Slavko the vege and fruit man dies
One of New Plymouth’s most loved and enterprising home gardeners has died.
Slavko Nikolovski, 83, was found dead by neighbours in his Morley St home last weekend.
The Macedonian-born man, who moved to New Zealand about 43 years ago to pursue his engineering career, was well known in the city for his wide smile and semi-commercial fruit and vegetable growing operation.
Nikolovski would often be seen on his bicycle wearing a distinctive op-shop white bike helmet as he avoided the traffic on one of New Plymouth’s busy one-way thoroughfares.
A basket would often be perched on the back of the bike, containing homegrown vegetables he would sell at markets.
In an interview with Stuff in 2016 Nikolovski explained how he had made the transition from a career in engineering to fruit and vegetable growing.
Soon after buying his inner city property in Morley St, Nikolovski got to work transforming the backyard into an elaborate vegetable patch.
The small grassed area behind the house soon gave way to raised beds of tomatoes, chillies, capsicums, broccoli and cauliflowers, all intersected by tidy paved walkways.

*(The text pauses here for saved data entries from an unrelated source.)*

First-principles data

Cu2SnBr6 [R-3], at 8 GPa; HSE06+D3 (remark: without LO-TO splitting); highest optical phonon frequency at Γ 239 cm^-1
Li3N [Pm-3m]; MACE-MPA-0 (machine-learned potential) (remark: without LO-TO splitting); highest optical phonon frequency at Γ 663 cm^-1
ordered FrBa0.5Sr0.5F3 [Fm-3m], ε_biax = +2% in the (111) plane; DFT-r2SCAN (remark: without LO-TO splitting); highest optical phonon frequency at Γ 418 cm^-1
C4N6 [Cmce]; rVV10 (remark: without LO-TO splitting); highest optical phonon frequency at Γ 2260 cm^-1
Nb2W3C2N3 [P-6m2]; DFT-PBEsol (remark: without LO-TO splitting); highest optical phonon frequency at Γ 715 cm^-1
D023 Pd3In, ε_biax = +2% in the (100) plane; DFT-PBEsol (remark: without LO-TO splitting); highest optical phonon frequency at Γ 201 cm^-1
Ti4C5 [I4/m], on the lattice of Ti4N5; DFT-r2SCAN (remark: without LO-TO splitting); highest optical phonon frequency at Γ 689 cm^-1
Cu2CdGeSe3Te [Cm]; PET-OMat-S (machine-learned potential) (remark: without LO-TO splitting); highest optical phonon frequency at Γ 240 cm^-1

Between the house and the garden was a roomy glasshouse where he picked succulent red and green grapes from the overhanging vines.
But the long hours tending to his vegetables paid dividends as abundant produce was enough to feed himself and sell to others at farmer’s markets and later from a stall at his home.
He built a small shed and relied on people’s honesty to leave the correct amount of money for any of the vegetables they bought.
At the time, Nikolovski, whose business cards said ‘‘grow with love’’, told Stuff he never sold the vegetables to make money – it was only for the enjoyment of producing something with his own hands, and to feed the community.
Nor did he expect payment on the spot as a handwritten note he left for shoppers in the shed read: ‘‘If you have no money or not enough to pay full price, you are welcome to still enjoy my vegetables. Take what you need.’’
Nikolovski, who had no close family in New Zealand, will be remembered affectionately as one of New Plymouth’s characters by those who knew him.